WHAT YOU HAVE TO DO: In the data, find each line where the word "without" appears and list that line.

EXERCISE DATA:
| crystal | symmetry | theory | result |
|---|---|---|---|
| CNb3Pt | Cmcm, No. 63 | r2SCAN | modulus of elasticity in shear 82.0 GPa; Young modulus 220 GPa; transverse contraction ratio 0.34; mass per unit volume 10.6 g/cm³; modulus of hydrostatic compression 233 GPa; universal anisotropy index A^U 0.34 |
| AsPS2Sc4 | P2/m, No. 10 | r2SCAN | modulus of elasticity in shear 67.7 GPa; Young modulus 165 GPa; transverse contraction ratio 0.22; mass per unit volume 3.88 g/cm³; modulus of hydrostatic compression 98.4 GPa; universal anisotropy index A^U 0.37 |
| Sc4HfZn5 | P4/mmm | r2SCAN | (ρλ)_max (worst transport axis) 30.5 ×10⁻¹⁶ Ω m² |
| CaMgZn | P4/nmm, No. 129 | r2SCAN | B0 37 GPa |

...

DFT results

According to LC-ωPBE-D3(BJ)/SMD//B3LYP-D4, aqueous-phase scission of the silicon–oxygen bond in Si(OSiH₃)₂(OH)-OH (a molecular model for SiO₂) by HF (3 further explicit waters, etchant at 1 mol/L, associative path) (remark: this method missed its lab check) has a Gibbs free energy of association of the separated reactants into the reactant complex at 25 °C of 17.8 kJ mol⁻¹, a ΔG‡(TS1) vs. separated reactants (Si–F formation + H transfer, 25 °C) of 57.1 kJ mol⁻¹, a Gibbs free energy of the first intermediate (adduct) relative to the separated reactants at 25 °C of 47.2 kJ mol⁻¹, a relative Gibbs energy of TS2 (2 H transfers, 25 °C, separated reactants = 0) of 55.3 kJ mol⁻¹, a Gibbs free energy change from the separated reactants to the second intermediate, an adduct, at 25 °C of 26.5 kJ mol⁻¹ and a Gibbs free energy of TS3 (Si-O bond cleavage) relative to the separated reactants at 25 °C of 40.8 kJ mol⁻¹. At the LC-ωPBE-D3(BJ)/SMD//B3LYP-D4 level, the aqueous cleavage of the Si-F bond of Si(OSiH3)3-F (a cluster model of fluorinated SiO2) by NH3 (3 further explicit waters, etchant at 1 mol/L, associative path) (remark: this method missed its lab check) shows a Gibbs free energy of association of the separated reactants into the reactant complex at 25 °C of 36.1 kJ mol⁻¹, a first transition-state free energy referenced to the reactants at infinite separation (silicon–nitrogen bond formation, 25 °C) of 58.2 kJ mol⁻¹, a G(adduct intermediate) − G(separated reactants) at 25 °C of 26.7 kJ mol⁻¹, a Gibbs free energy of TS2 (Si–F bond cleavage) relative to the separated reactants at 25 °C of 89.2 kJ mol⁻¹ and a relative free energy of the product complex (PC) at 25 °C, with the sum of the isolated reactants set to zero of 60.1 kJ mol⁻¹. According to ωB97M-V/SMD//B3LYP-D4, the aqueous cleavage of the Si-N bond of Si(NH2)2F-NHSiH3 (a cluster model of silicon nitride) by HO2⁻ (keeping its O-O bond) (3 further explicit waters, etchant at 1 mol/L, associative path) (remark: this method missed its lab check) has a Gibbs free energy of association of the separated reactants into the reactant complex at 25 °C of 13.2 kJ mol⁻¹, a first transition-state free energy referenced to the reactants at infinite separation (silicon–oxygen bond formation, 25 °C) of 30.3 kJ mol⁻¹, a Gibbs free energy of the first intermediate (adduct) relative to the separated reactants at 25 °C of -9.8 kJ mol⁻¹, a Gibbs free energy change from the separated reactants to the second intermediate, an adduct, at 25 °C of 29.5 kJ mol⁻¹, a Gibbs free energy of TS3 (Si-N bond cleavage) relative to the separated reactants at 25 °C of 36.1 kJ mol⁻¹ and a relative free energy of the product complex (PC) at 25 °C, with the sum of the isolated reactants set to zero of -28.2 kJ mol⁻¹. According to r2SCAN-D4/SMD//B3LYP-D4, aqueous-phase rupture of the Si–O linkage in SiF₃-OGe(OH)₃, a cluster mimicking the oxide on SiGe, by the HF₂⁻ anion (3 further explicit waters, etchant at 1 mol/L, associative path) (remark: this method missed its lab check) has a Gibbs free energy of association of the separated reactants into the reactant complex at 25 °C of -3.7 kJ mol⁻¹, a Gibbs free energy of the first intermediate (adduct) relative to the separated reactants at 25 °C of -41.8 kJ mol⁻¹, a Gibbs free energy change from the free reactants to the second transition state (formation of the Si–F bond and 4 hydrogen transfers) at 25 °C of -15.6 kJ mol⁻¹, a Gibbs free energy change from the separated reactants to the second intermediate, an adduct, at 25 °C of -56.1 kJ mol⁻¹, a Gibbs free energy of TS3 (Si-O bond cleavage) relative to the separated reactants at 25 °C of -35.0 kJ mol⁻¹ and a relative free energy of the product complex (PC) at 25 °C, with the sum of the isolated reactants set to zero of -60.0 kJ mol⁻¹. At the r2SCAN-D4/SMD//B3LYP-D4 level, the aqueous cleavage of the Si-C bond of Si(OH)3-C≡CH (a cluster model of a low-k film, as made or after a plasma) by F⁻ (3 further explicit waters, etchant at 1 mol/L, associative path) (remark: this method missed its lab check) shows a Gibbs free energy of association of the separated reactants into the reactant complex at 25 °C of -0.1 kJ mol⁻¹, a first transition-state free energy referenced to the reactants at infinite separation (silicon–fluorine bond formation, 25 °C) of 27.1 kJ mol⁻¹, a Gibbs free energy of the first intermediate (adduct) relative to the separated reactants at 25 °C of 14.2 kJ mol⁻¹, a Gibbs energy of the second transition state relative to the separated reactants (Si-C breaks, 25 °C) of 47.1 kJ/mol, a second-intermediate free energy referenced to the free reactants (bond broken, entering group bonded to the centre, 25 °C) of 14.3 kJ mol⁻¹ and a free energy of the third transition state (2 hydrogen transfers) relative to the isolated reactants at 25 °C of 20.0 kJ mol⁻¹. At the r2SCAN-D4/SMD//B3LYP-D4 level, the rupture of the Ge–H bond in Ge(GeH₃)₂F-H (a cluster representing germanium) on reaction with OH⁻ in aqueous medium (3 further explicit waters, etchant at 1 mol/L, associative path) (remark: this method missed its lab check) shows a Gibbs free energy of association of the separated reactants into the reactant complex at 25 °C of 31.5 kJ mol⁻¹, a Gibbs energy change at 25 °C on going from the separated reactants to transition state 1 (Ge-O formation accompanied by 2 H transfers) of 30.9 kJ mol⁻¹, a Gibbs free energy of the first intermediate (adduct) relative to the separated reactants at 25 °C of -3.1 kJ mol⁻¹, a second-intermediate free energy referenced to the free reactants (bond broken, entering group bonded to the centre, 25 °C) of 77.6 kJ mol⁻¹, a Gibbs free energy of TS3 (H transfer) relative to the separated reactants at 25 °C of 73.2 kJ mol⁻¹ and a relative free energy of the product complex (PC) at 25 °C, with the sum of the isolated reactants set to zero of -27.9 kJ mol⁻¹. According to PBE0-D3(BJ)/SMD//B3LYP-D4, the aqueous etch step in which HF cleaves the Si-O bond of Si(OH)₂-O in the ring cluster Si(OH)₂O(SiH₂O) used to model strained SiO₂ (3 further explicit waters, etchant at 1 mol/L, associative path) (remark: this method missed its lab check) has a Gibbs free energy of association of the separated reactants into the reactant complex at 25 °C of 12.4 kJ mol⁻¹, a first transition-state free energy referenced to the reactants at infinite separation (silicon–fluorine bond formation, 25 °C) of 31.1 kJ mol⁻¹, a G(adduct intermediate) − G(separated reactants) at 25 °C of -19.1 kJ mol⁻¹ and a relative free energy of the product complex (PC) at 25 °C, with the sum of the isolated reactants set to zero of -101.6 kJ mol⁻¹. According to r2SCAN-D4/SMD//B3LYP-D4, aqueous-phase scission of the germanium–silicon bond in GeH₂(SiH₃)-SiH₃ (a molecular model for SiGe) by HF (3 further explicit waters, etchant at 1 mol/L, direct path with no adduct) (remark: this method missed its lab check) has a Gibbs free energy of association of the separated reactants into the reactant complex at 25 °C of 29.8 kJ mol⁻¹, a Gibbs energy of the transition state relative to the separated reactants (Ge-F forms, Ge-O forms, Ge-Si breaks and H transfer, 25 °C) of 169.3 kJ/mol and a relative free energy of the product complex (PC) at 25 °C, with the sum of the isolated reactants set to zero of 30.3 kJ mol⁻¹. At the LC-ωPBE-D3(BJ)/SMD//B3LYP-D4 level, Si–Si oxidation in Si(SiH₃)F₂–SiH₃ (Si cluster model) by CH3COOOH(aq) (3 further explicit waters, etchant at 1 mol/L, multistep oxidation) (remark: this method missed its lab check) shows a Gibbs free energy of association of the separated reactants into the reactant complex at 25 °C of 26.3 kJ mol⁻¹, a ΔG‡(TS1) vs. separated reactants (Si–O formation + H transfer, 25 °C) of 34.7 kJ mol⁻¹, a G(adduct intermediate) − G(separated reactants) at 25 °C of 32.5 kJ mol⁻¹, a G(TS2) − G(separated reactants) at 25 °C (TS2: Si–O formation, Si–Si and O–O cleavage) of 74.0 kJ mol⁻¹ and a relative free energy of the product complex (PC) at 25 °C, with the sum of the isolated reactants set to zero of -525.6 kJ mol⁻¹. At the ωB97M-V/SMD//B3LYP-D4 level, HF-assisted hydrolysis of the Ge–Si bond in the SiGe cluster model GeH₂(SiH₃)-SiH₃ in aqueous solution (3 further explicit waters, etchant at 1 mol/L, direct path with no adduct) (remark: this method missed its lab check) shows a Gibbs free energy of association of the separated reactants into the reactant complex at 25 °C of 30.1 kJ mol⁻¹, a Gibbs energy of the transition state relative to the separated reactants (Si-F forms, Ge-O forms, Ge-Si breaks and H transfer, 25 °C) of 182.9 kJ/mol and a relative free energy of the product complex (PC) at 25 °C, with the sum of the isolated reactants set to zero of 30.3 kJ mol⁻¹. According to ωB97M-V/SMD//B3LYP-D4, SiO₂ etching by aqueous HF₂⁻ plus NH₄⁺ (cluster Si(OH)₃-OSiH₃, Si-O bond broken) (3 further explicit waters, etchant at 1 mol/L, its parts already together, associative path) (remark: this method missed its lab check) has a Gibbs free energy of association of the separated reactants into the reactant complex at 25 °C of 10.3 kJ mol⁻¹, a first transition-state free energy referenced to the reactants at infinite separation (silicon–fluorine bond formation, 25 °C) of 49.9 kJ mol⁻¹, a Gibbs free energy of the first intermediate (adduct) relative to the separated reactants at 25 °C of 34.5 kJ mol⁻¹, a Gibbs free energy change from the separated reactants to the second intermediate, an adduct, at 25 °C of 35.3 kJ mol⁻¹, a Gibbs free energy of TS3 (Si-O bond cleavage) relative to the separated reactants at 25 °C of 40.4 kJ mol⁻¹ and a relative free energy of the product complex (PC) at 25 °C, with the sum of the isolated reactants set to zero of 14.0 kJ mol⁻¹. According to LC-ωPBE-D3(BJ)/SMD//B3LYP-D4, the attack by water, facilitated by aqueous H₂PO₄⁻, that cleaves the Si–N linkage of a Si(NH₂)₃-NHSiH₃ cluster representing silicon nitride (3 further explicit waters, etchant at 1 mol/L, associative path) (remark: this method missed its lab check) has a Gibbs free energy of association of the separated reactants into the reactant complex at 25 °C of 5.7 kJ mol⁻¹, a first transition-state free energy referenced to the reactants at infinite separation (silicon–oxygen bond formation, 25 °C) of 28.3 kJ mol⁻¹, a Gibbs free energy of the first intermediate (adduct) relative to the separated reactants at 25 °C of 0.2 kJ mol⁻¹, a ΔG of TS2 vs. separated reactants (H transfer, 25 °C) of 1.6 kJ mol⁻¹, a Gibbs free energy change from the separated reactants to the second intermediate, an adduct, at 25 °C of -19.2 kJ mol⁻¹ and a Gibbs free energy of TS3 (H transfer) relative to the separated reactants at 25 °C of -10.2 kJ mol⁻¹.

* * *

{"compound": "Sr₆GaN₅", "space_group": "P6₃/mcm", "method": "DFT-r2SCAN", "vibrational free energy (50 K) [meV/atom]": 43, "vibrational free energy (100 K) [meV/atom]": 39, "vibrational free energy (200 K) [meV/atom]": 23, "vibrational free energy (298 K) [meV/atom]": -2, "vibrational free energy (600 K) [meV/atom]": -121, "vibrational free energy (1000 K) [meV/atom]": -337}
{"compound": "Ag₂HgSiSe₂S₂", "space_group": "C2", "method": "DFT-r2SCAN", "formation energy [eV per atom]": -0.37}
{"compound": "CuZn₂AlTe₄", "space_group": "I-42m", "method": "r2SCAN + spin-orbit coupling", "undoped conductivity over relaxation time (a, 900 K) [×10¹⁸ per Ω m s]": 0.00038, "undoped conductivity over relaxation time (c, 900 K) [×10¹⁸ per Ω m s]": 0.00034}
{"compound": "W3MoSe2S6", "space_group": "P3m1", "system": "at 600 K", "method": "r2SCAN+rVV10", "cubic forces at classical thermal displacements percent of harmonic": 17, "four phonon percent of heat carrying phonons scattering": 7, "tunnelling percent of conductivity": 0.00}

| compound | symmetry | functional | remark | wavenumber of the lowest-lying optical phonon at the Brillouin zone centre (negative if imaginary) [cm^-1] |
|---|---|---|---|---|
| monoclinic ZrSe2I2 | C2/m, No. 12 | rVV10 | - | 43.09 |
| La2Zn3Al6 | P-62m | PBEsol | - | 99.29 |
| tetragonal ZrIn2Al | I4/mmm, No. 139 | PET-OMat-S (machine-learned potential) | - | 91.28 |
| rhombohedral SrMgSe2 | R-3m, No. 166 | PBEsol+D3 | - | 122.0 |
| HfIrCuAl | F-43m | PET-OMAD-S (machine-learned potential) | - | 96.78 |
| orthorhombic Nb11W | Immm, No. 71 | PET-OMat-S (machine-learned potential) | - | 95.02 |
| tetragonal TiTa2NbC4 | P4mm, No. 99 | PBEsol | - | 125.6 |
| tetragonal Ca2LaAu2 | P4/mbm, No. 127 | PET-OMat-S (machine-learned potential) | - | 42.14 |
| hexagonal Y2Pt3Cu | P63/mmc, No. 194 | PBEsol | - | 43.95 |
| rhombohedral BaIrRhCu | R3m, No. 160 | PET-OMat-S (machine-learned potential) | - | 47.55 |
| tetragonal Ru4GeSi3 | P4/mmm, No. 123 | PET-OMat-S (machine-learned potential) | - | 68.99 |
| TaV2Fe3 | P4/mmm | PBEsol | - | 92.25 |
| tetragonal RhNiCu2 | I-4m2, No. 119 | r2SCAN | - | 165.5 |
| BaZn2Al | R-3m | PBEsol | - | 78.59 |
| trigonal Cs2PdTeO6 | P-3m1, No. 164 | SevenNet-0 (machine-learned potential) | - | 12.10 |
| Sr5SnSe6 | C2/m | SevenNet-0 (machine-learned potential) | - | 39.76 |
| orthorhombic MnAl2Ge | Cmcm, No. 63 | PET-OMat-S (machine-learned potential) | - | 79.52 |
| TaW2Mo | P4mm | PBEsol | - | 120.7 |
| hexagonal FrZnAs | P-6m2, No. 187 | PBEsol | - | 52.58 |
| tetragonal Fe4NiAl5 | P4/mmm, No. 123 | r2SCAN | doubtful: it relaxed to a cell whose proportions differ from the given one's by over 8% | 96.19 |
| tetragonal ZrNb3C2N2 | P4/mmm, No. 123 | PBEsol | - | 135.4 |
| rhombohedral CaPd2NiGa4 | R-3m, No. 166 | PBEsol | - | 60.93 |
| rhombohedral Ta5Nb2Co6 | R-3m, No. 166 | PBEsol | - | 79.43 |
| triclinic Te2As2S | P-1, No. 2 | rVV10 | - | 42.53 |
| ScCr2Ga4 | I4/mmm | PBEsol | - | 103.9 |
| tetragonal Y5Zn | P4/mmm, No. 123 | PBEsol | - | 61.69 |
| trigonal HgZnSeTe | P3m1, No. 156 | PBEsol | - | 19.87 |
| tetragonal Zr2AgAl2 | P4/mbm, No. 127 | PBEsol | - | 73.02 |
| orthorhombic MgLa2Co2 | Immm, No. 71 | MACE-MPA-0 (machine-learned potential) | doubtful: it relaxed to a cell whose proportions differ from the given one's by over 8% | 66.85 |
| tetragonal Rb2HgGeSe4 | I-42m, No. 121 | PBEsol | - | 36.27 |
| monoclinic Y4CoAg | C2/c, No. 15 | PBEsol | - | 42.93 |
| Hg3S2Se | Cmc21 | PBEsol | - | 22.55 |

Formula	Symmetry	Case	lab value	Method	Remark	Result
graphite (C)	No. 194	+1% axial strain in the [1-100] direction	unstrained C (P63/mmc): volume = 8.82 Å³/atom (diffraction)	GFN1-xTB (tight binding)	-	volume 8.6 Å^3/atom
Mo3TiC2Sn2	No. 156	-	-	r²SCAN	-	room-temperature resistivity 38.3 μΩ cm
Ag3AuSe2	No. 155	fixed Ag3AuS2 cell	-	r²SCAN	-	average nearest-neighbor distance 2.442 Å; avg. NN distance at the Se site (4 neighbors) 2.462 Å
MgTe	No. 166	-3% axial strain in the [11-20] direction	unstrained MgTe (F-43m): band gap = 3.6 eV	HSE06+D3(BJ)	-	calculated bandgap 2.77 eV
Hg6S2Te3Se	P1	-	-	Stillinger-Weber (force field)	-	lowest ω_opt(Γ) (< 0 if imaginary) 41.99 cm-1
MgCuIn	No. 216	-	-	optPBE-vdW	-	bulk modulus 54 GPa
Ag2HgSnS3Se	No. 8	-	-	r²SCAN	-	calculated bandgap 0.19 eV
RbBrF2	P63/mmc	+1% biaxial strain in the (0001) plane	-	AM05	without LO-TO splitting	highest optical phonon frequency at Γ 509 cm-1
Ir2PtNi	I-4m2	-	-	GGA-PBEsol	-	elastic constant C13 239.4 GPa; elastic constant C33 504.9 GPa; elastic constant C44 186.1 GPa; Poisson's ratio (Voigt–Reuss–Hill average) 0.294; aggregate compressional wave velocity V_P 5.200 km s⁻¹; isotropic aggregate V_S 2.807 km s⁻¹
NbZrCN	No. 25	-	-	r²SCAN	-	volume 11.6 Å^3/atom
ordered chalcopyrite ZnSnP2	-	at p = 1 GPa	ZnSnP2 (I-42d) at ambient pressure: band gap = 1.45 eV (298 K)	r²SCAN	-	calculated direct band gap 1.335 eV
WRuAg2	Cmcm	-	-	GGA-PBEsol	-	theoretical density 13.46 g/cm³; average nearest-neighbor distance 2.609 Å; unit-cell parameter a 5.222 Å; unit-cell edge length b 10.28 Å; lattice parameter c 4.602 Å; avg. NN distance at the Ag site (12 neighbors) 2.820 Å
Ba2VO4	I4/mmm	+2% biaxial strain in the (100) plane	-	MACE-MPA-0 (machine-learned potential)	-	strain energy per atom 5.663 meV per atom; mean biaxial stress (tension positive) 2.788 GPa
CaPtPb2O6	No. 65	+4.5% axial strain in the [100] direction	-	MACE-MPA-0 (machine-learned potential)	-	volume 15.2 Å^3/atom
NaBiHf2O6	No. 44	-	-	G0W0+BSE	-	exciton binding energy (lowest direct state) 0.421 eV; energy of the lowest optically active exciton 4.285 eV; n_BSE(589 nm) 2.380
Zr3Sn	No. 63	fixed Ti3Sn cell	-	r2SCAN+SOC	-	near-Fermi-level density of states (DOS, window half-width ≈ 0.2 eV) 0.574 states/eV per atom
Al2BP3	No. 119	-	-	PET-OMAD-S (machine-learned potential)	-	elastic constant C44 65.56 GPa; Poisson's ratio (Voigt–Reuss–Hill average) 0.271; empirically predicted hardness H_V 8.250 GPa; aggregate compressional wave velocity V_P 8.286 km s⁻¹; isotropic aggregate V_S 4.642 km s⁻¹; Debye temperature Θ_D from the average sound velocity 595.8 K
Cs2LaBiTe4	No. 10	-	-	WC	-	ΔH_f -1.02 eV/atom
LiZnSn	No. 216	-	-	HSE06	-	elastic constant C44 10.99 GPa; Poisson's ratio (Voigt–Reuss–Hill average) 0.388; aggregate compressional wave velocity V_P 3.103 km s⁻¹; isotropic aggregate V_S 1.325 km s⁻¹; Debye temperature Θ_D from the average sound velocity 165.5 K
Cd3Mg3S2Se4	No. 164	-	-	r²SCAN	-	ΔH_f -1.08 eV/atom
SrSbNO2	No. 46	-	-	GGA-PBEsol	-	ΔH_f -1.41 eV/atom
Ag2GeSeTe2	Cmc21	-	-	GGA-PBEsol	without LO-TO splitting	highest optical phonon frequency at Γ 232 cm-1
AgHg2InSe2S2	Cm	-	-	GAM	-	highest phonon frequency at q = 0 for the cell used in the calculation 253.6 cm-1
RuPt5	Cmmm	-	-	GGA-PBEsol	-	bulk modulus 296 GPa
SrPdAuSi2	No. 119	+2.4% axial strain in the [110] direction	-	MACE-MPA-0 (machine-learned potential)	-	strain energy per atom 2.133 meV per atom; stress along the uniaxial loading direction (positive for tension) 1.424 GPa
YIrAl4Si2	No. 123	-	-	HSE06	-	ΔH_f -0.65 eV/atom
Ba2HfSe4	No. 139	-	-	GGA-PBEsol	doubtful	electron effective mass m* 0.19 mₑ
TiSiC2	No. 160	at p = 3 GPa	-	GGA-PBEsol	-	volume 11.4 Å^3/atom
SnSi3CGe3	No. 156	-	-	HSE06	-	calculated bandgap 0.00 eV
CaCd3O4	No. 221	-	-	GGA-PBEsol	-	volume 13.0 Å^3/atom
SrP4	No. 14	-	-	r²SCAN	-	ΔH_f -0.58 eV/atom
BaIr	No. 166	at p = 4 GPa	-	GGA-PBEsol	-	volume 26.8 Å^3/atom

OUTPUT:
RbBrF2	P63/mmc	+1% biaxial strain in the (0001) plane	-	AM05	without LO-TO splitting	highest optical phonon frequency at Γ 509 cm-1
Ag2GeSeTe2	Cmc21	-	-	GGA-PBEsol	without LO-TO splitting	highest optical phonon frequency at Γ 232 cm-1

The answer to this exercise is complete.